# Exercise description
Start at the line with "formation -0.04 eV/atom" in the records below, stop at the line with "formation -0.41 eV/atom", and return every line in that span exactly, the two end lines included.

# Records for this exercise

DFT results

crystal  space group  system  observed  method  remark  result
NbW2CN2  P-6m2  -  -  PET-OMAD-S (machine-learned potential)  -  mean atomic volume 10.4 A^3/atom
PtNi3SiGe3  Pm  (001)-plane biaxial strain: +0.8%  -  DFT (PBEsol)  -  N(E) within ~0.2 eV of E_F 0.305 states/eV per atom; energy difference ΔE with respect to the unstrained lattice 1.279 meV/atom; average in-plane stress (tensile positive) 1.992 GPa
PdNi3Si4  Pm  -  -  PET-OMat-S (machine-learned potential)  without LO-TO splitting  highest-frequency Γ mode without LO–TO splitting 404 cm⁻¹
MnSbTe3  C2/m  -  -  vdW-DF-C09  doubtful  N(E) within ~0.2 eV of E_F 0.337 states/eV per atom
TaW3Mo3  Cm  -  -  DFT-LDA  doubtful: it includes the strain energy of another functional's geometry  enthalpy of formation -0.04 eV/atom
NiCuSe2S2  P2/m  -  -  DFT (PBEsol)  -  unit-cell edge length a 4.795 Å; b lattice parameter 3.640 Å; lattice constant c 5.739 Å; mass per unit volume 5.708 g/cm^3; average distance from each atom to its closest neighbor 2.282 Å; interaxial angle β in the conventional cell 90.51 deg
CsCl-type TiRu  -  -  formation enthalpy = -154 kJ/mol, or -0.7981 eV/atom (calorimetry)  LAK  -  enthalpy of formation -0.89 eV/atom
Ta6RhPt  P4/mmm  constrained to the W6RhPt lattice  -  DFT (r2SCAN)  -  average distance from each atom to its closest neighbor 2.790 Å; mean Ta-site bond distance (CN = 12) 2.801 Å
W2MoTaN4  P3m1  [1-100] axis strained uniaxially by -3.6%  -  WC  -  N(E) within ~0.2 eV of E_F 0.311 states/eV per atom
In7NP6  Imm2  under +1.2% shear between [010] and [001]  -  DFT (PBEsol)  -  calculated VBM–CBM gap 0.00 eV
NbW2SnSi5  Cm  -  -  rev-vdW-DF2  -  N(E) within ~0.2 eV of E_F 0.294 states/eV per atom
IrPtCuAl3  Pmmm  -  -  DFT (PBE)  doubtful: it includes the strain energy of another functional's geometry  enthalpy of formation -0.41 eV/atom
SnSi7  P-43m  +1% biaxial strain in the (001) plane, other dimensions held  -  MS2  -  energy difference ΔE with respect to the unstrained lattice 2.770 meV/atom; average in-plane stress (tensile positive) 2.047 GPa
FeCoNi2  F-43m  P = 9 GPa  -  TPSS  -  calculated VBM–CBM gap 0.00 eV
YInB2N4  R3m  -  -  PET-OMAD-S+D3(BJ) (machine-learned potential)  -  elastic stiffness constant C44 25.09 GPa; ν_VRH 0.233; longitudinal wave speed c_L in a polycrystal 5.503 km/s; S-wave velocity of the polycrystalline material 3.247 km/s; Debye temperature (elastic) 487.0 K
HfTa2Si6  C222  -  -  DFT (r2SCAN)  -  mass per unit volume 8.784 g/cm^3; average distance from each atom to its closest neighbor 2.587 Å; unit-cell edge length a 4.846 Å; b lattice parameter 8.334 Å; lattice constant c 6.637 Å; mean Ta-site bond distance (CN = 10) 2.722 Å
---
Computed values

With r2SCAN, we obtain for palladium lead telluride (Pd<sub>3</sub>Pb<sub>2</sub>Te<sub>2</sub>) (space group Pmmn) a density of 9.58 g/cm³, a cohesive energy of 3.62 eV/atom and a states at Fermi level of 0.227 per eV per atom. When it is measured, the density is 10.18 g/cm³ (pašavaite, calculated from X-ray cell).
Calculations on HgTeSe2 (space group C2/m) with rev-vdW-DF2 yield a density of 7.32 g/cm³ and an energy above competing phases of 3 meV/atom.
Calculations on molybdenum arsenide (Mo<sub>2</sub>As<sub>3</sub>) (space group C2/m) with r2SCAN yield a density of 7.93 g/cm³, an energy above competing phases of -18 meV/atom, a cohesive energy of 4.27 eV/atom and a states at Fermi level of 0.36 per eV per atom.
* * *
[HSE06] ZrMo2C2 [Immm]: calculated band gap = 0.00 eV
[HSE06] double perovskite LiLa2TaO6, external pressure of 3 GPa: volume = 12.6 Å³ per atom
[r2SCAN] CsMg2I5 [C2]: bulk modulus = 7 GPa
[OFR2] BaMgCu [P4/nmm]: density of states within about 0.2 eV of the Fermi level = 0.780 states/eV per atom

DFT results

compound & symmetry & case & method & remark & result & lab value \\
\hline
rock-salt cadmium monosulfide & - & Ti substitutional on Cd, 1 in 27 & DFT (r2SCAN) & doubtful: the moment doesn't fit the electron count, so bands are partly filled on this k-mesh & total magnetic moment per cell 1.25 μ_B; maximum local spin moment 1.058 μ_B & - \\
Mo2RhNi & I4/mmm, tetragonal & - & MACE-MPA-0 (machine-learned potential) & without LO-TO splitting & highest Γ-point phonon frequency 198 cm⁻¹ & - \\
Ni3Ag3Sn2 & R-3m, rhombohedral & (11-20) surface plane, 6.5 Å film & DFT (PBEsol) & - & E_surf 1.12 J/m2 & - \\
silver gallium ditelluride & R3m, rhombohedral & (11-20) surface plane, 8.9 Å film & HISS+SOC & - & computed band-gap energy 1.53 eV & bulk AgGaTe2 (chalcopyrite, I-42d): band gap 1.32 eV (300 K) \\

# Result of this exercise
TaW3Mo3  Cm  -  -  DFT-LDA  doubtful: it includes the strain energy of another functional's geometry  enthalpy of formation -0.04 eV/atom
NiCuSe2S2  P2/m  -  -  DFT (PBEsol)  -  unit-cell edge length a 4.795 Å; b lattice parameter 3.640 Å; lattice constant c 5.739 Å; mass per unit volume 5.708 g/cm^3; average distance from each atom to its closest neighbor 2.282 Å; interaxial angle β in the conventional cell 90.51 deg
CsCl-type TiRu  -  -  formation enthalpy = -154 kJ/mol, or -0.7981 eV/atom (calorimetry)  LAK  -  enthalpy of formation -0.89 eV/atom
Ta6RhPt  P4/mmm  constrained to the W6RhPt lattice  -  DFT (r2SCAN)  -  average distance from each atom to its closest neighbor 2.790 Å; mean Ta-site bond distance (CN = 12) 2.801 Å
W2MoTaN4  P3m1  [1-100] axis strained uniaxially by -3.6%  -  WC  -  N(E) within ~0.2 eV of E_F 0.311 states/eV per atom
In7NP6  Imm2  under +1.2% shear between [010] and [001]  -  DFT (PBEsol)  -  calculated VBM–CBM gap 0.00 eV
NbW2SnSi5  Cm  -  -  rev-vdW-DF2  -  N(E) within ~0.2 eV of E_F 0.294 states/eV per atom
IrPtCuAl3  Pmmm  -  -  DFT (PBE)  doubtful: it includes the strain energy of another functional's geometry  enthalpy of formation -0.41 eV/atom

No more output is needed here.